In 1941, Jean Renoir shot part of his rural noir Swamp Water on location in Georgia’s Okefenokee Swamp. The film, which was a success for 20th Century Fox, cast the swamp as an unmapped and impenetrable morass, spurring a body of postwar American cinema that used the country’s disappearing wetlands as settings for death, crime, and femmes fatales. (“Swampsploitation” might be an apt name for titles such as Louisiana Hussy, Swamp Women, and ‘Gator Bait.)

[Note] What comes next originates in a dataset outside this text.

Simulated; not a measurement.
{"formula": "BaMg2Ge2", "space_group": "I4/mmm", "property": "Seebeck coefficient against doping and temperature", "of": {"carriers": "electrons"}, "method": {"name": "Boltzmann equation at a constant relaxation time, on r²SCAN's bands with spin–orbit coupling", "program": "The DFT code and BoltzTraP2 26.3.1", "known_error": "In our tests on six undoped semimetals at 300 K, it had the wrong sign in four, and missed the measured coefficients by 9 to 177 μV/K. In later tests with the DFT code on ScAs and WSi₂, whose bands overlap by over 1 eV, it had the right signs, and missed their small coefficients by up to 7 μV/K. Our only test on a doped crystal whose bands overlap by over 0.1 eV in r²SCAN was Cu₃SbSe₄, which is really a semiconductor, and there it missed measured coefficients by up to 340 μV/K."}, "notes": ["BoltzTraP2 interpolated the bands from 708 k-points that symmetry leaves distinct, and misses further points near the edges by about 5 meV.", "Each mass is that of one parabolic band with as many electrons and the same conductivity or Seebeck coefficient. Those are of the electrons alone, and count the undoped crystal's own among them.", "The values without an axis are for grains of all orientations side by side.", "While one sign of carrier conducts, the coefficient depends on how the relaxation time changes with energy, and not on its length. The second set of values has scattering in proportion to the density of states, which in doped crystals missed measurements by more, nearly always falling short, and sometimes had the wrong sign. Among undoped semimetals it had the measured sign in CoSi, NbP, NbAs, TaAs and ScAs, but on r²SCAN's bands not in Fe₂VAl.", "Doping only moves the Fermi level in the static crystal's bands, which is crude at 10²¹ per cm³. Phonon drag and polarons are left out, and whether the crystal can be so doped or so heated isn't calculated."], "caution": "Some of these results are doubtful; see the notes after them.", "values": {"net_doping_per_cm3": [1e+18, 1e+19, 1e+20, 1e+21], "seebeck_coefficient_microvolt_per_K": {"300 K": [-1, -2, -4, -35], "600 K": [-13, -14, -19, -59], "900 K": [-26, -27, -32, -69]}, "seebeck_coefficient_with_scattering_by_density_of_states_microvolt_per_K": {"300 K": [15, 15, 15, 15], "600 K": [21, 21, 22, 12], "900 K": [20, 20, 19, 4]}, "seebeck_coefficient_by_axis_microvolt_per_K": {"a": {"300 K": [9, 8, 6, -10], "600 K": [13, 13, 11, -13], "900 K": [17, 17, 15, -10]}, "c": {"300 K": [-20, -21, -24, -62], "600 K": [-61, -62, -68, -105], "900 K": [-96, -96, -102, -124]}}, "conductivity_over_relaxation_time_1e18_per_ohm_m_s": {"300 K": [76, 76, 76, 96], "600 K": [83, 83, 84, 110], "900 K": [94, 94, 95, 120]}, "conductivity_over_relaxation_time_by_axis_1e18_per_ohm_m_s": {"a": {"300 K": [75, 75, 74, 75], "600 K": [80, 80, 79, 79], "900 K": [87, 86, 86, 85]}, "c": {"300 K": [78, 78, 81, 140], "600 K": [89, 89, 93, 160], "900 K": [110, 110, 110, 180]}}, "undoped_seebeck_coefficient_microvolt_per_K": {"300 K": -1, "600 K": -13, "900 K": -26}, "undoped_seebeck_coefficient_with_scattering_by_density_of_states_microvolt_per_K": {"300 K": 15, "600 K": 21, "900 K": 20}, "undoped_seebeck_coefficient_by_axis_microvolt_per_K": {"a": {"300 K": 9, "600 K": 13, "900 K": 17}, "c": {"300 K": -20, "600 K": -61, "900 K": -96}}, "undoped_conductivity_over_relaxation_time_1e18_per_ohm_m_s": {"300 K": 76, "600 K": 83, "900 K": 94}, "undoped_conductivity_over_relaxation_time_by_axis_1e18_per_ohm_m_s": {"a": {"300 K": 75, "600 K": 80, "900 K": 87}, "c": {"300 K": 78, "600 K": 89, "900 K": 110}}, "undoped_carriers_of_each_sign_per_cm3": {"300 K": 4.3e+20, "600 K": 5e+20, "900 K": 6.2e+20}, "fermi_level_above_the_conduction_band_bottom_eV": {"300 K": [0.31, 0.31, 0.33, 0.43], "600 K": [0.3, 0.3, 0.31, 0.41], "900 K": [0.29, 0.29, 0.3, 0.39]}, "conductivity_mass_in_electron_masses": {"300 K": [0.38, 0.38, 0.39, 0.42], "600 K": [0.39, 0.39, 0.4, 0.42], "900 K": [0.41, 0.41, 0.41, 0.43]}, "seebeck_mass_in_electron_masses": {"300 K": [1.1, 1.1, 1.2, 2.3], "600 K": [1.4, 1.5, 1.5, 2.3], "900 K": [1.8, 1.8, 1.8, 2.2]}, "highest_power_factor_over_relaxation_time_1e10_W_per_m_K2_s": {"300 K": 12, "600 K": 37, "900 K": 55}, "doping_at_that_power_factor_per_cm3": {"300 K": 1e+21, "600 K": 1e+21, "900 K": 1e+21}, "seebeck_coefficient_at_that_power_factor_microvolt_per_K": {"300 K": -35, "600 K": -59, "900 K": -69}, "overlap_of_these_bands_eV": 0.56}, "structure": {"cell": {"a": 4.666, "c": 11.353}, "sites": [["Ba", "2a", 0, 0, 0], ["Mg", "4d", 0, 0.5, 0.25], ["Ge", "4e", 0, 0, 0.3839]], "relaxed_in": "r²SCAN", "starting_structure": "a measured one from the Crystallography Open Database"}, "ground_state": {"method": "r²SCAN", "program": "dft", "energy_above_hull_meV_per_atom": 0, "magnetic_order": "none"}, "notes_on_the_results": {"notes": ["The undoped crystal's own electrons and holes change the coefficient by 10 μV/K or more up to 10²¹ per cm³ at 300 K, up to 10²¹ at 600 K and up to 10²¹ at 900 K, and the second set's often at heavier doping and lower temperature too. Those values hang on the overlap, and on giving electrons and holes the same relaxation time. r²SCAN can close a real gap. HSE06 gives these bands no gap.", "The bands have an overlap of 0.56 eV, against an overlap of 0.56 eV without spin–orbit coupling. A narrow gap or an overlap can change much with the method, and these results with it.", "Within 0.3 eV of their bottom, the conduction bands have minima at the zone-boundary point k = (0.5, 0.5, 0.5) (2 valleys) and at a point near k = (0, 0, 0.62) (2 valleys, 0.20 eV higher). Here k is in the reciprocal axes of the conventional cell. Valleys with a barrier of under 15 meV between them count as one.", "If the real crystal has a gap, even HSE06 may leave it too narrow or closed, since the structure was relaxed without one, which can move the bonds that set it.", "The undoped values hang on the overlap, and the coefficient above all on the assumption that electrons and holes have the same relaxation time. At 300, 600 and 900 K the two sets disagree even in its sign, so the bands alone don't settle it.", "The highest power factor is sought among the dopings of 10¹⁷ to 10²¹ per cm³ that give the coefficient the carriers' own sign, and leave the Fermi level within 0.5 eV of the overlap. At 300, 600 and 900 K it is still rising at one of those limits. At 300, 600 and 900 K its coefficient is under 100 μV/K in size, so the carriers' own conduction of heat would leave a poor thermoelectric."]}, "run_times": {"this_property": ["r²SCAN+SOC single point with band energies, 4 runs (5 atoms, 400 k-points): from 10 s (bands at 38 k-points) to 26 s (bands at 258 k-points) on 16 vCPUs (AMD EPYC), summing to 84 s.", "BoltzTraP2, band interpolation and Boltzmann transport (5 atoms, 6 bands, 708 irreducible k-points): 22 s on 4 vCPUs (AMD EPYC).", "BoltzTraP2, band interpolation and search for valleys (5 atoms, 6 bands, 708 irreducible k-points): 19 s on 4 vCPUs (AMD EPYC).", "Together these used 25 vCPU-minutes."]}}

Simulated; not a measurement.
{"formula": "La2Ge", "space_group": "P-62m", "property": "plasma frequency and Fermi velocity", "method": {"name": "r²SCAN", "program": "The DFT code and BoltzTraP2 26.3.1", "known_error": "In our tests on 28 metals, its plasma frequencies missed the measured ones by 13% in the median and were mostly too high, most of all in the magnets Fe and FeSn, at 1.7 and 2.6 times the measured."}, "notes": ["BoltzTraP2 interpolated the bands from 80 irreducible k-points. The sums over the Fermi surface are at 300 K, without spin–orbit coupling. The plasma frequency is Drude's, unscreened. All electrons are taken to have one mean free path λ, which isn't calculated. Correlations that make electrons heavier are left out.", "These are the figures of the magnetic order that is given, and can change much with that order.", "The remaining notes are on the crystal's structure and ground state.", "r²SCAN can give a metal moments that are too large, or that the real one lacks, and can choose the wrong order."], "structure": {"cell": {"a": 8.391, "c": 4.546}, "sites": [["La", "3f", 0.41, 0, 0], ["La", "3g", 0.741, 0, 0.5], ["Ge", "1a", 0, 0, 0], ["Ge", "2d", "1/3", "2/3", 0.5]], "relaxed_in": "r²SCAN", "starting_structure": "a calculated one from the Open Quantum Materials Database"}, "values": {"plasma_frequency_eV": 1.8, "rms_fermi_velocity_1e5_m_per_s": 2.31, "resistivity_times_mean_free_path_1e-16_ohm_m2": 38.9, "lowest_plasma_frequency_eV": 1.49, "highest_plasma_frequency_eV": 2.29, "resistivity_times_mean_free_path_along_best_axis_1e-16_ohm_m2": 24.2, "resistivity_times_mean_free_path_along_worst_axis_1e-16_ohm_m2": 56.0, "spin_polarisation_of_current_percent": 66}, "ground_state": {"method": "r²SCAN", "program": "dft", "energy_above_hull_meV_per_atom": 24, "magnetic_order": "ferromagnetic"}, "notes_on_the_results": {"notes": ["The plasma frequency is 1.49 eV in the ab plane and 2.29 along c, with a root mean square of 1.80.", "The resistivity times λ is 56.0 × 10⁻¹⁶ Ω m² in the ab plane and 24.2 along c, with a harmonic mean of 38.9.", "The mean plasma frequency is 1.64 eV for the majority spin and 0.74 eV for the minority spin, which add in squares. In these sums the two spins have 0.65 and 0.06 states per eV and atom, with root-mean-square velocities of 2.20 and 3.26 × 10⁵ m/s. With one relaxation time, the current's spin polarisation is 66%, in favour of the majority spin."]}, "run_times": {"this_property": ["r²SCAN single point with band energies, 3 runs (9 atoms, 432 k-points, spin-polarised): from 39 s (bands at 42 k-points) to 92 s (bands at 320 k-points) on 16 vCPUs (AMD EPYC), summing to 3.0 min.", "BoltzTraP2, band interpolation and Boltzmann transport, 2 runs (9 atoms, 13 bands): 3 s (42 irreducible k-points) and 3 s (80 irreducible k-points) on 4 vCPUs (AMD EPYC).", "Together these used 48 vCPU-minutes."]}}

Documentarian Robert Flaherty’s final and most plainly fictional film, Louisiana Story (1948), is a strange exception. The script, co-written with Frances Flaherty, centers on a Cajun boy named Alexander Napoleon Ulysses LaTour who faces the arrival of big oil in his family’s bayou. Funded by Standard Oil of New Jersey as part of a post-WWII public relations gambit to promote new drilling in the gulf, Louisiana Story stars non-actors from a nearby oil rig and the local Acadian community. Flaherty shows the bayou through the boy’s eyes, teeming with orb-weaving spiders and gliding water snakes. Shot by Richard Leacock in the Bayou Petite Anse, the camera pans slowly across bald cypresses and Alexander’s pirogue, framing the bayou as a languid and fertile ecosystem where rural whites live in semi-mystical harmony with the water. We could not be farther from Flaherty’s Man of Aran (1934), a dramatic portrait of subsistence fishermen fighting to survive the harsh coastal environment of West Ireland.

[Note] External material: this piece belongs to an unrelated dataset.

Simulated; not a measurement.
{"formula": "BaSrMgAs2", "space_group": "Cmc2_1", "property": "phonon spectrum", "method": {"name": "harmonic phonons by finite displacements in r²SCAN+rVV10", "program": "The DFT code for the forces and phonopy 4.13 for the interpolation, with our own scripts for the force constants and sums", "known_error": "In our tests of r²SCAN on insulators without moments, the highest optical frequency at Γ, without any longitudinal shift, was typically 1.3% from the measured one (91 crystals) and the entropy at 298 K 1.2% (62), with nine in ten within about 6 and 4%, but one soft polar mode was 30% too low."}, "notes": ["The force constants are from frozen waves at 6 distinct wavevectors, on a superlattice that is at least 9 Å across.", "The LO–TO splitting is from Born charges and ε∞ found by perturbation theory with r²SCAN.", "The optical frequencies at Γ are without the shift of the longitudinal modes.", "On a superlattice under 10 Å across the displacements may be off by 5% or more, since it has few of the long waves on which they rest.", "The sums over the modes are given whether or not the crystal survives to each temperature, and leave out anharmonicity and thermal expansion.", "An instability between the calculated wavevectors could be missed, as could a weak one to a uniform strain.", "The Debye temperature is that of a Debye spectrum with the same mean frequency, and can lie far from the usual one, which rests on the sound waves.", "The dispersion's lines are in the reciprocal axes of the conventional cell, and run from Γ up to the wave that doubles the primitive cell. A point with * is interpolated, which is least sure for the lowest branches, and can make a real mode imaginary. At ζ = 0 the longitudinal modes have their shift for that direction. On a superlattice under 10 Å across, a low mode with * can be off by half or more, as one was in our test of HfVGe.", "Wavevectors q are in the reciprocal axes of the conventional cell. After ≡ comes the shortest equivalent one.", "The remaining notes are on the crystal's structure and ground state.", "The gap in r²SCAN+rVV10 is typically 20 to 30% too narrow, by our tests."], "values": {"has_imaginary_modes": false, "highest_frequency_cm-1": 294, "optical_frequencies_at_gamma_cm-1": [64, 68, 71, 78, 81, 89, 104, 107, 112, 116, 120, 124, 129, 132, 137, 142, 149, 150, 159, 160, 163, 190, 221, 257, 265, 273, 274], "highest_longitudinal_frequency_at_gamma_cm-1": 294, "frequencies_at_zone_boundary_cm-1": {"q = (1, 0, 1/2) ≡ (0, 1, 1/2)": [34, 34, 57, 57, 73, 73, 80, 80, 94, 94, 114, 114, 120, 120, 121, 121, 137, 137, 142, 142, 154, 154, 164, 164, 217, 217, 268, 268, 273, 273], "q = (0, 0, 1/2)": [37, 37, 51, 51, 57, 57, 83, 83, 97, 97, 110, 110, 121, 121, 122, 122, 138, 138, 142, 142, 155, 155, 165, 165, 221, 221, 266, 266, 273, 273], "q = (1, 0, 0) ≡ (0, 1, 0)": [38, 48, 49, 51, 66, 66, 75, 84, 87, 96, 109, 112, 119, 122, 129, 129, 134, 138, 144, 147, 149, 160, 171, 172, 191, 218, 266, 271, 273, 273], "q = (1/2, 1/2, 1/2)": [43, 43, 78, 78, 82, 82, 94, 94, 102, 102, 112, 112, 122, 122, 129, 129, 139, 139, 154, 154, 161, 161, 165, 165, 208, 208, 249, 249, 283, 283], "q = (1/2, 1/2, 0)": [61, 65, 71, 73, 82, 86, 89, 93, 95, 109, 115, 116, 117, 124, 124, 131, 132, 145, 148, 156, 158, 163, 163, 168, 198, 213, 240, 255, 278, 289]}, "dispersion_cm-1": {"(ζ, 0, 0)": {"ζ = 0": [0, 0, 0, 64, 68, 73, 78, 81, 89, 104, 107, 112, 116, 120, 126, 129, 132, 137, 143, 150, 159, 160, 163, 178, 190, 221, 257, 265, 274, 294], "ζ = 1/2*": [61, 65, 71, 73, 81, 85, 89, 94, 94, 109, 114, 117, 117, 124, 126, 131, 132, 145, 148, 155, 160, 162, 163, 168, 198, 213, 240, 255, 278, 289], "ζ = 1": [38, 48, 49, 51, 66, 66, 75, 84, 87, 96, 109, 112, 119, 122, 129, 129, 134, 138, 144, 147, 149, 160, 171, 172, 191, 218, 266, 271, 273, 273]}, "(0, ζ, 0)": {"ζ = 0": [0, 0, 0, 64, 68, 71, 78, 81, 89, 107, 107, 116, 120, 124, 125, 129, 137, 139, 143, 149, 150, 159, 162, 178, 190, 221, 265, 271, 273, 274], "ζ = 1/2*": [22, 27, 38, 63, 64, 66, 76, 84, 92, 102, 108, 114, 117, 123, 128, 129, 135, 138, 143, 149, 149, 161, 165, 176, 190, 220, 266, 271, 273, 273], "ζ = 1": [38, 48, 49, 51, 66, 66, 75, 84, 87, 96, 109, 112, 119, 122, 129, 129, 134, 138, 144, 147, 149, 160, 171, 172, 191, 218, 266, 271, 273, 273]}, "(0, 0, ζ)": {"ζ = 0": [0, 0, 0, 64, 70, 71, 78, 81, 89, 104, 107, 112, 116, 124, 127, 129, 132, 137, 148, 149, 150, 160, 163, 166, 217, 221, 257, 268, 273, 274], "ζ = 1/4*": [24, 29, 32, 62, 64, 65, 74, 79, 98, 100, 107, 117, 118, 123, 123, 127, 135, 138, 142, 147, 151, 159, 163, 166, 218, 221, 260, 268, 273, 274], "ζ = 1/2": [37, 37, 51, 51, 57, 57, 83, 83, 97, 97, 110, 110, 121, 121, 122, 122, 138, 138, 142, 142, 155, 155, 165, 165, 221, 221, 266, 266, 273, 273]}}, "density_of_states": {"bin_width_cm-1": 20, "percent_of_modes": [0, 2, 6, 10, 13, 11, 16, 14, 8, 1, 5, 0, 4, 5, 4]}, "mean_frequency_cm-1": 139, "mean_frequency_by_element_cm-1": {"Ba": 81, "Sr": 119, "Mg": 229, "As": 134}, "debye_temperature_of_the_mean_frequency_K": 267, "widest_gap_cm-1": 19, "branch_groups": [{"branches": 24, "range_cm-1": [0, 178], "kinetic_energy_percent": {"As": 47, "Ba": 25, "Sr": 24}}, {"branches": 2, "range_cm-1": [190, 221], "kinetic_energy_percent": {"Mg": 78, "As": 13}}, {"branches": 4, "range_cm-1": [240, 294], "kinetic_energy_percent": {"Mg": 87}}], "zero_point_energy_meV_per_atom": 25.9, "vibrational_free_energy_meV_per_atom": {"50 K": 25, "100 K": 20, "200 K": -4, "298 K": -38, "600 K": -188, "1000 K": -446}, "vibrational_entropy_J_per_K_mol_atoms": {"50 K": 5.2, "100 K": 14.8, "200 K": 29.1, "298 K": 38.4, "600 K": 55.4, "1000 K": 68.1}, "isochoric_heat_capacity_J_per_K_mol_atoms": {"50 K": 9.6, "100 K": 17.9, "200 K": 22.7, "298 K": 23.9, "600 K": 24.7, "1000 K": 24.8}, "isochoric_specific_heat_at_298_K_J_per_g_K": 0.299, "mean_on_site_force_constant_N_per_m": {"Ba": 61, "Sr": 82, "Mg": 80, "As": 86}, "rms_displacement_along_one_axis_at_298_K_Å": {"Ba": 0.114, "Sr": 0.101, "Mg": 0.105, "As": 0.099}, "rms_displacement_along_one_axis_at_0_K_Å": {"Ba": 0.042, "Sr": 0.044, "Mg": 0.059, "As": 0.044}, "rms_displacement_by_axis_at_298_K_Å": {"Ba": {"a": 0.104, "b": 0.103, "c": 0.132}, "Sr": {"a": 0.096, "b": 0.114, "c": 0.093}, "Mg": {"a": 0.094, "b": 0.103, "c": 0.117}, "As": {"a": 0.088, "b": 0.098, "c": 0.109}}}, "structure": {"cell": {"a": 4.53, "b": 17.522, "c": 7.593}, "sites": [["Ba", "4a", 0, 0.2026, 0], ["Sr", "4a", 0, 0.0322, 0.3169], ["Mg", "4a", 0, 0.4079, 0.1643], ["As", "4a", 0, 0.1644, 0.5801], ["As", "4a", 0, 0.4435, 0.522]], "relaxed_in": "r²SCAN+rVV10", "starting_structure": "a calculated one, made by putting other elements into a structure from the Materials Project or the Crystallography Open Database and relaxing it with the learned potential PET-OMat"}, "ground_state": {"method": "r²SCAN+rVV10", "program": "dft", "energy_above_hull_meV_per_atom": 0, "magnetic_order": "none"}, "notes_on_the_results": {"notes": ["The zone's boundary is listed only where a wave doubles the cell. The softest mode there has 56% of its kinetic energy on Ba, 28% on As and 13% on Sr. Ba moves furthest."]}, "run_times": {"this_property": ["r²SCAN+rVV10 single point (10 atoms, 80 k-points): 24 s on 4 vCPUs (AMD EPYC).", "r²SCAN+rVV10 single point, 80 runs: from 7 s (10 atoms, 80 k-points) to 31 s (20 atoms, 40 k-points) on 16 vCPUs (AMD EPYC), summing to 22 min.", "r²SCAN DFPT permittivity and Born charges with their ground state (10 atoms, 80 k-points, 270-point k-mesh for the density and further k-points of its own for the field's response): 17 min on 4 vCPUs (AMD EPYC 7R43).", "phonopy, phonon spectrum and thermal properties from given force constants (10 atoms): 2 s on 4 vCPUs (AMD EPYC).", "phonopy, phonon density of states from given force constants (10 atoms): 2 s on 4 vCPUs (AMD EPYC).", "phonopy, phonon dispersion from given force constants (10 atoms): 2 s on 4 vCPUs (AMD EPYC).", "Together these used 7.1 vCPU-hours."]}}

Much of Louisiana Story’s beauty comes from Helen van Dongen’s montages of oil drilling. In the 1930s and 1940s, van Dongen gained prominence as a documentary editor through working with Joris Ivens and with Flaherty on his 1941 film about rural American labor, The Land. (The USDA shelved the film because they were concerned its images of poverty would demoralize Americans during the war). At the end of The Land, van Dongen’s montage sequence of threshing machines recalls the heroic tractors in Alexander Dovzhenko's Earth (1930). But in the US, this amounted to celebrating the technology that boosted corporate agriculture while sending more Americans into destitution. In Louisiana Story, which she also co-produced, van Dongen’s sequences of the drilling machinery incorporate the choreography of slick, weathered bodies of oil workers. Their almost erotic penetration of the bayou cross-cuts with Alexander’s curious gaze (that boy, Joseph Boudreaux, would later work on oil rigs). When the drill malfunctions, an explosion blackens the air, an apocalyptic set piece achieved by the crew opening a high-pressure valve to release mud and simulate a blowout.
Standard Oil (now ExxonMobil) spent $250,000 (about $3.5 million today) on the film, and Flaherty delivered something that was smaller in scope than what he had promised. Nevertheless, the company got what it wanted. Louisiana Story is ultimately a corporate myth about American prosperity: Alexander’s family profits from the drilling, and the bayou’s creatures somehow survive the blowout. The film received critical acclaim and widespread publicity, reaching #5 on Sight and Sound’s “Greatest Films of All Time” poll in 1952. In his 1960 book Theory of Film: the Redemption of Physical Reality, Siegfried Kracauer compared Louisiana Story’s massive oil derrick to the battleship Potemkin, a man-made object that cinema raises to the status of protagonist.
Louisiana Story screens this afternoon, September 7, at the Museum of Modern Art on 35mm as part of the series “When the World Broke Open: Katrina and Its Afterlives.”